Reputation: 11
I face the problem that I want to have 150 randomly drawn samples from a dataset based on two categories "site" and "species". So, ideally, we have an outcome of 30 samples per site where each species is more or less equally distributed.
Reproducible example:
df <- data.frame(site = rep(c("A", "B", "C", "D", "E"), each = 10), species = c("s1", rep("s2", each = 3), rep("s3", each = 16), rep("s4", each = 13), rep("s5", each = 17)), individual = c(1, 1:3, 1:16, 1:13, 1:17) )

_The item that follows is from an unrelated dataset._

Simulation summary

Task: estimate the r2SCAN result for AcMnGe (space group I4₁md, #109).
Answer: ΔH_f -0.60 eV/atom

I think using the dplyr function group_by(site, species) and slice_sample() are a good approach which would however sample a certain amount per group and not 150 in total.. Another problem I have now is that slice_sample needs at least the n-amount of samples in each group to work. This is not always given. So, is there a possibility of sampling 150 in total and whenever the desired amount to sample per group is not provided, then just sample others for compensation?
Thanks!
Upvotes: 1
Views: 217
Reputation: 18581
One option is to nest_by(site)
and then use slice_sample()
to draw a sample of 30 from each group. If needed we can use tidyr::unnest()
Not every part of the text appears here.